Work order:
Reproduce, exactly and in full, only the lines below from the one containing "r2SCAN meta-GGA gives AgH2Pd2" through the one containing "states/eV per atom |".

Recorded data:
"""

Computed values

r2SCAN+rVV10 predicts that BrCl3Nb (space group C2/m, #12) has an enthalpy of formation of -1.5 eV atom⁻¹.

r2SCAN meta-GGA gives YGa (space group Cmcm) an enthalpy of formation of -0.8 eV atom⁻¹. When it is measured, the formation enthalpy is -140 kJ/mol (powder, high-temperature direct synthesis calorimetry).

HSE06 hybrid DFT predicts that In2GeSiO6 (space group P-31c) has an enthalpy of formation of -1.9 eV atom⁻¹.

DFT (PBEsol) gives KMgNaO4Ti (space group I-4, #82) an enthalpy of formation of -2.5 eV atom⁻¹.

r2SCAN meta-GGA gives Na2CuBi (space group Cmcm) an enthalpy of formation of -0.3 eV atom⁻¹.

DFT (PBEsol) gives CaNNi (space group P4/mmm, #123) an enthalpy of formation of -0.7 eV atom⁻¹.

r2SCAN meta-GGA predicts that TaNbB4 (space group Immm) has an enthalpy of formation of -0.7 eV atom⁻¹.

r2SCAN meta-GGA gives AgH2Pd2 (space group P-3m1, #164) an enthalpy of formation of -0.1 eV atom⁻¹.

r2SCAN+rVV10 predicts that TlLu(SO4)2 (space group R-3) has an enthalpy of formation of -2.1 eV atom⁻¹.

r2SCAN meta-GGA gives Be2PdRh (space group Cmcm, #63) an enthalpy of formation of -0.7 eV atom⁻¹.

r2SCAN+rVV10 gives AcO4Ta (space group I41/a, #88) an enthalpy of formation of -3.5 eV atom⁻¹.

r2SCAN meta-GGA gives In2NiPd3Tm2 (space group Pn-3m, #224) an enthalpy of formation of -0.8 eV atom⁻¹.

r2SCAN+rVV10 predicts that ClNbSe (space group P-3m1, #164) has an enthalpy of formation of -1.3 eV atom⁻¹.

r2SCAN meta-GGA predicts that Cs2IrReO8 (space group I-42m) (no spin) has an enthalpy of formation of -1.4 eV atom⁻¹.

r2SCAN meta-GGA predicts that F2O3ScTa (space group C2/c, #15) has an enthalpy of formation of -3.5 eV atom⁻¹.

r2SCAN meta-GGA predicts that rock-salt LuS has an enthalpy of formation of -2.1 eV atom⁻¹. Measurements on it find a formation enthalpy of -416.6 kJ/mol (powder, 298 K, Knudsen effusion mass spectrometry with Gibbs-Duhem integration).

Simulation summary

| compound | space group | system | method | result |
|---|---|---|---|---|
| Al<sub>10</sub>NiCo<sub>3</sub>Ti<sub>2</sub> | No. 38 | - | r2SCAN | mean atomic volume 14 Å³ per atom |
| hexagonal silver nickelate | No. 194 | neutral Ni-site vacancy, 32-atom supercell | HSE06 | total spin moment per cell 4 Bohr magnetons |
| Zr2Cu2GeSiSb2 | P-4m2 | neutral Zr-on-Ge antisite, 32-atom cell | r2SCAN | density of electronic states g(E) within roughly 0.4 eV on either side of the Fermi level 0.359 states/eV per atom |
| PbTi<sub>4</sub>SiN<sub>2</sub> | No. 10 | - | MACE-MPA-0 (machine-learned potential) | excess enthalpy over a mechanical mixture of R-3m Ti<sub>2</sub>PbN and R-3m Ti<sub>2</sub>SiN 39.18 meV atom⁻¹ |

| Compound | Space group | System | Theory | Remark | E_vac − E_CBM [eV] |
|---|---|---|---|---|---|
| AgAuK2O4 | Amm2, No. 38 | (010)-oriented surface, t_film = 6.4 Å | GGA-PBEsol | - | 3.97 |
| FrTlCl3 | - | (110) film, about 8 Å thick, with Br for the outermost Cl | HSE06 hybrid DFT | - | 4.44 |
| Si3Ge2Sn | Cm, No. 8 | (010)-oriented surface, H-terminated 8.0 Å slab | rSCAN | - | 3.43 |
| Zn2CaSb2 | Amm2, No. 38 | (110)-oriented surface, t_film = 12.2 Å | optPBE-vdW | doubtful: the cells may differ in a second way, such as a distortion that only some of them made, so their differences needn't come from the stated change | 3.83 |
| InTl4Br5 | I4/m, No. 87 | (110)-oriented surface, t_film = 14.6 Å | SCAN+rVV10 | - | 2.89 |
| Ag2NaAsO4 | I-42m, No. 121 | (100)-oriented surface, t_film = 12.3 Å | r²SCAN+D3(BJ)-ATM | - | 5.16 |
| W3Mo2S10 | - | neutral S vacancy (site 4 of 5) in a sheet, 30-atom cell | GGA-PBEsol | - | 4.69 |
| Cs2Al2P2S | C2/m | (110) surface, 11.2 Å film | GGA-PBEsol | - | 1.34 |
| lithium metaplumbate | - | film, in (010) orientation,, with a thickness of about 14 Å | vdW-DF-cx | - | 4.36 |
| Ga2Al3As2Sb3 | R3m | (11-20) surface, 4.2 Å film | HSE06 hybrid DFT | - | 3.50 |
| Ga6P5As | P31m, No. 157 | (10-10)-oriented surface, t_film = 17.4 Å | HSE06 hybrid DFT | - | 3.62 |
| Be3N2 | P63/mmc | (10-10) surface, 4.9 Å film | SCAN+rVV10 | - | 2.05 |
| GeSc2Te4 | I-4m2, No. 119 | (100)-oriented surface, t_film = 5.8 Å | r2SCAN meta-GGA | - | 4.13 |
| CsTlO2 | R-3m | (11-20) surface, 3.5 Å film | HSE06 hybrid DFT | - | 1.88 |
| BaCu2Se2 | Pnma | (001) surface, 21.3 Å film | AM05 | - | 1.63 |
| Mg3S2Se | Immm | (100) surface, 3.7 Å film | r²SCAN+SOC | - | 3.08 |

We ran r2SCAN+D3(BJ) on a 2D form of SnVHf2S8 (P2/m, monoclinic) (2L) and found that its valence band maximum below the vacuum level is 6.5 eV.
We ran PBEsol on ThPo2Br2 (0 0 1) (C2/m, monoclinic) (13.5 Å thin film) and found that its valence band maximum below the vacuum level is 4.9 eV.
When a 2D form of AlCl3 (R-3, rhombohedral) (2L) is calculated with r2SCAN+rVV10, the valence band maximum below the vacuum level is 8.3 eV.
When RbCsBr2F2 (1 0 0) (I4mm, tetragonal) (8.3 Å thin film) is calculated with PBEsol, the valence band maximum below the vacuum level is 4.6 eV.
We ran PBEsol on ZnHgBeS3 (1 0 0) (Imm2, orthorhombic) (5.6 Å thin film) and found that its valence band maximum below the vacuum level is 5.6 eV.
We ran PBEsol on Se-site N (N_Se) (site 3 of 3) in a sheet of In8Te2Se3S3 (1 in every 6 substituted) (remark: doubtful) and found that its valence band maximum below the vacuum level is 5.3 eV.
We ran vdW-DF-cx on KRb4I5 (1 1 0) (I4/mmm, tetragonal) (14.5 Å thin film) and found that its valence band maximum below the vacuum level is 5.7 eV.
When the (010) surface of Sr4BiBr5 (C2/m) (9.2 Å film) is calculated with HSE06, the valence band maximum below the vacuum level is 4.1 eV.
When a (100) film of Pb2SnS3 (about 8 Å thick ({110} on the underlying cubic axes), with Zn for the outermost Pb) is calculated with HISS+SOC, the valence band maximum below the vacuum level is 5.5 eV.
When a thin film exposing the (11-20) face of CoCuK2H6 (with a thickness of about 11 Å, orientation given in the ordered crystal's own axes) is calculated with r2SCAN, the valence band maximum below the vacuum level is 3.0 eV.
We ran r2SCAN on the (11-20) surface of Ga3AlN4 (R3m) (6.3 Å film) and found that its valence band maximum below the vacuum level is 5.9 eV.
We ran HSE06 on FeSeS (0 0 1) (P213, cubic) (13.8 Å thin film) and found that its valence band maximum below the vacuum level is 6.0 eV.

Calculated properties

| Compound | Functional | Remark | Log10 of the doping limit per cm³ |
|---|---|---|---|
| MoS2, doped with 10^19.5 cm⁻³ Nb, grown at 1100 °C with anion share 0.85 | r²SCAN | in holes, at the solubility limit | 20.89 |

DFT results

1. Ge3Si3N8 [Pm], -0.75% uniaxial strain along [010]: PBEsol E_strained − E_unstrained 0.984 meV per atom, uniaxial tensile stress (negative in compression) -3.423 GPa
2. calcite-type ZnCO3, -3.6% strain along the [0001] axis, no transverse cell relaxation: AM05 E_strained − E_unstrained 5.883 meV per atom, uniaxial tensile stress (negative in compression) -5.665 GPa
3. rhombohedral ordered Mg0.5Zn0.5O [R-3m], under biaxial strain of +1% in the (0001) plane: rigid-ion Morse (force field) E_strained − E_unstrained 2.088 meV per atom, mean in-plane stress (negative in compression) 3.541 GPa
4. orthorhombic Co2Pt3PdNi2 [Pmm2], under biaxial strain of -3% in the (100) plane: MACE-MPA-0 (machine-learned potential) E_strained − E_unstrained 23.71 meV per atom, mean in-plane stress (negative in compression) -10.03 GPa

"""

Result for this exercise:
r2SCAN meta-GGA gives AgH2Pd2 (space group P-3m1, #164) an enthalpy of formation of -0.1 eV atom⁻¹.

r2SCAN+rVV10 predicts that TlLu(SO4)2 (space group R-3) has an enthalpy of formation of -2.1 eV atom⁻¹.

r2SCAN meta-GGA gives Be2PdRh (space group Cmcm, #63) an enthalpy of formation of -0.7 eV atom⁻¹.

r2SCAN+rVV10 gives AcO4Ta (space group I41/a, #88) an enthalpy of formation of -3.5 eV atom⁻¹.

r2SCAN meta-GGA gives In2NiPd3Tm2 (space group Pn-3m, #224) an enthalpy of formation of -0.8 eV atom⁻¹.

r2SCAN+rVV10 predicts that ClNbSe (space group P-3m1, #164) has an enthalpy of formation of -1.3 eV atom⁻¹.

r2SCAN meta-GGA predicts that Cs2IrReO8 (space group I-42m) (no spin) has an enthalpy of formation of -1.4 eV atom⁻¹.

r2SCAN meta-GGA predicts that F2O3ScTa (space group C2/c, #15) has an enthalpy of formation of -3.5 eV atom⁻¹.

r2SCAN meta-GGA predicts that rock-salt LuS has an enthalpy of formation of -2.1 eV atom⁻¹. Measurements on it find a formation enthalpy of -416.6 kJ/mol (powder, 298 K, Knudsen effusion mass spectrometry with Gibbs-Duhem integration).

Simulation summary

| compound | space group | system | method | result |
|---|---|---|---|---|
| Al<sub>10</sub>NiCo<sub>3</sub>Ti<sub>2</sub> | No. 38 | - | r2SCAN | mean atomic volume 14 Å³ per atom |
| hexagonal silver nickelate | No. 194 | neutral Ni-site vacancy, 32-atom supercell | HSE06 | total spin moment per cell 4 Bohr magnetons |
| Zr2Cu2GeSiSb2 | P-4m2 | neutral Zr-on-Ge antisite, 32-atom cell | r2SCAN | density of electronic states g(E) within roughly 0.4 eV on either side of the Fermi level 0.359 states/eV per atom |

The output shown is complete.